All news

Schneerson collection to be house at new branch of Russian State Library in Jewish Museum

The museum will also open a reading room where these books and manuscripts will be available for reading

MOSCOW, May 25 (Itar-Tass) - The collection of ancient Jewish books and manuscripts, known as the Schneerson collections, will soon be placed with a new branch of the Russian State Library at the Jewish Museum and Tolerance Center. Experts have already inspected the museum’s premises that will house the collection, the museum’s press service said on Friday.

The museum will also open a reading room where these books and manuscripts will be available for reading. Back at the end of 2012, when the museum was opened, the possibility of its housing the Scheerson collection was looked at. From the juridical point of view, the Schneerson collection will remain property of the Russian State Library, but actually it will be kept at the Jewish Museum. “Therefore the community can use it and the Chassids will get access to the books but we will not break the law. And making sure we do not break the law is very important for us,” Mikhail Shvydkoi, Russian president’s international cultural cooperation envoy, told Itar-Tass earlier.
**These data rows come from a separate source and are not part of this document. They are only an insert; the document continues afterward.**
Machine-learning estimates, not calculations

Crystal; Space group; System; Functional; Migration barrier [eV]
germanium(IV) oxide; P42/mnm; H_i diffusion, rutile, singly negative; ML-HSE06 hybrid DFT; 0.79
GaP; F-43m; Ta migration by the interstitial mechanism, zinc-blende, charge +5; estimated r2SCAN meta-GGA; 2.25
carborundum; F-43m; diffusion of Si-site O via Si vacancies, 3C, doubly positive; surrogate r2SCAN meta-GGA; 7.38
zirconium(IV) oxide; P42/nmc; Lu_i diffusion, tetragonal, triply positive; ML-estimated r2SCAN meta-GGA; 2.3
Al2O3; R-3c; Re migration by the vacancy mechanism, corundum, on Al's site, paired with a vacancy of Al, charge +1; ML-predicted r2SCAN meta-GGA; 3.09
ZnTe; F-43m; H migration by the interstitial mechanism, zinc-blende, charge +1; ML-estimated HSE06 hybrid DFT; 0.53
titanium(IV) oxide; P42/mnm; interstitial vanadium diffusion, rutile, triply positive; ML-predicted HSE06 hybrid DFT; 1.13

Machine-learning estimates, not calculations

1. film of Ta4AlC3(0001) on Hf3Te2(001): ML-r2SCAN+rVV10 W_sep 1.64 J/m^2
2. film of Ti3B4(001) on Si2N2O(110): ML-r2SCAN+rVV10 (remark: this method failed a lab check: work of separation) W_sep 2.57 J/m^2
3. film of monoclinic BiVO4(010) on Bi12GeO20(100): ML-r2SCAN+rVV10 W_sep 0.79 J/m^2
4. P63/mmc C(0001) on P3112 V6C5(0001): ML-r2SCAN+rVV10 W_sep 0.38 J/m^2
5. film of Cr2AlC(0001) on Ni2Ge(100): ML-r2SCAN+rVV10 W_sep 4.14 J/m^2
6. film of Lu2WO6(100) on ZnSnF6(01-12): ML-r2SCAN+rVV10 W_sep 1.09 J/m^2
7. C2/c Lu2SiO5(10-1) on Cccm SrGa2Te4(110): ML-r2SCAN+rVV10 W_sep 0.78 J/m^2
8. film of PdCoO2(01-15) on Ta2Ni(110): ML-r2SCAN+rVV10 W_sep 4.82 J/m^2
9. film of ScAl3(100) on VP(10-10): ML-r2SCAN+rVV10 W_sep 2.3 J/m^2
10. Fm-3m SrS(100) on F-43m ZrCoBi(110): ML-r2SCAN+rVV10 W_sep 0.89 J/m^2
11. film of Li2S(110) on GdTaO4(001): ML-r2SCAN+rVV10 W_sep 0.92 J/m^2
12. Al3Sc(111)–FeSi-structured CoSi(001) interface: ML-r2SCAN+rVV10 (remark: this method has passed no lab check, and failed one on pairs that react) W_sep 3.01 J/m^2
13. film of SrTiO3(100) on CdF2(111): ML-r2SCAN+rVV10 W_sep 0.85 J/m^2
14. film of Nb3Te4(10-10) on ScAs(100): ML-r2SCAN+rVV10 W_sep 0.96 J/m^2
15. Pb(001)–B-terminated aluminium diboride-structured ZrB2(0001) interface: ML-r2SCAN+rVV10 (remark: this method has passed no lab check, and failed one on pairs that react) W_sep 2.14 J/m^2
16. film of NiGe(101) on TaN(11-20) (P-6m2): ML-r2SCAN+rVV10 W_sep 3.21 J/m^2
17. film of BaAl2O4(0001) on rhombohedral Ga2O3(0001): ML-r2SCAN+rVV10 W_sep 3.48 J/m^2
18. film of Pt2B(0001) on ScPt3(111): ML-r2SCAN+rVV10 W_sep 3.74 J/m^2
19. film of BaAg2(011) on Dy(10-10): ML-r2SCAN+rVV10 W_sep 1.43 J/m^2
20. film of MgF2(110) on SrBi2O4(100): ML-r2SCAN+rVV10 W_sep 0.34 J/m^2
21. film of K2PtCl4(100) on GdTaO4(010): ML-r2SCAN+rVV10 W_sep 0.27 J/m^2
22. film of Ir4Si5(001) on ZrSiS(001): ML-r2SCAN+rVV10 W_sep 1.09 J/m^2
23. film of Cu2ZnSnS4(001) on Sr2ZnN2(001): ML-r2SCAN+rVV10 W_sep 1.49 J/m^2
24. film of Ti5Si3(10-10) on Hf(10-10): ML-r2SCAN+rVV10 W_sep 3.85 J/m^2
25. film of hexagonal YSi2(10-10) on VN(100): ML-r2SCAN+rVV10 W_sep 1.65 J/m^2
26. film of trigonal Pr2O3(0001) on cubic C(111): ML-r2SCAN+rVV10 W_sep 2.23 J/m^2
27. Fd-3m TiW(100) [bcc (100)] on I41/amd YSi2(001): ML-r2SCAN+rVV10 W_sep 3.74 J/m^2
28. film of Lu(10-10) on NaF(100): ML-r2SCAN+rVV10 (remark: this method failed a lab check: work of separation) W_sep 0.78 J/m^2
29. Pm-3m TbHg(110) on Fm-3m ThN(111): ML-r2SCAN+rVV10 W_sep 2.43 J/m^2
30. I-42d CuGaS2(110) on P42/nmc HfO2(001): ML-r2SCAN+rVV10 W_sep 0.95 J/m^2
31. film of V2C(010) on SnSe(100) (Pnma): ML-r2SCAN+rVV10 (remark: this method failed a lab check: work of separation) W_sep 2.01 J/m^2
32. Immm V3B4(001) on I41/amd HfSiO4(110): ML-r2SCAN+rVV10 (remark: this method failed a lab check: work of separation) W_sep 1.81 J/m^2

In January 2013, Washington’s court handed down a verdict in the lawsuit filed by Agudas Chasidei Chabad, which requires the Russian government to pay a fine of 50,000 U.S. dollars daily to the Lubavitch movement until the Schneerson Collection is returned to it. Moscow refused to do so saying this verdict was unjust. The Russian Foreign Ministry labeled the verdict as “gross violation of generally accepted norms and principles of the international law.”
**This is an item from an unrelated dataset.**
Calculated results with some random noise added

Task: estimate the approximate HSE result for Ca substituting for Hf complexed with C substituting for O (Ca_Hf–C_O) in monoclinic HfO2 (space group P21/c) (remark: the host may rearrange around C_O–Ca_Hf(+4)).
Answer: transition level above valence band (+4/+2) 2.53 eV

The Schneerson library is a collection of ancient Jewish books and manuscripts collected by Hasidic Rabbis. They led the Chabad movement in Lubavitchi, Belarus, in the territory of Russia’s modern Smolensk region. This movement was the centre of one of the branches of Hasidism.

The library was founded in the early 20th century by Lubavitcher Rabbi Yosef Yitzchok Schneerson on the basis of the collection put together since 1772. It now holds 12,000 books and 50,000 rare documents, including 381 manuscripts.

During World War I, Schneerson moved to Rostov-on-Don and sent a part of his library to Moscow for safekeeping. This part is now kept at the Russian State Library, and the other part was taken out of the country by Schneerson in 1927. Eventually, it fell into the hands of the Nazi. Schneerson himself moved to New York. After WWII, the Schneerson archive and other documents were taken from Germany to Moscow and are now kept at the Russian State Military Archives.

In the 1990s, the Russian State Library handed over 70 books from the Schneerson collection to the Federation of Russian Jewish Communities. Now these books are kept in the library of the Moscow Jewish Community Center in Maryina Roshcha.

Schneerson died in 1950, leaving no instructions concerning the library.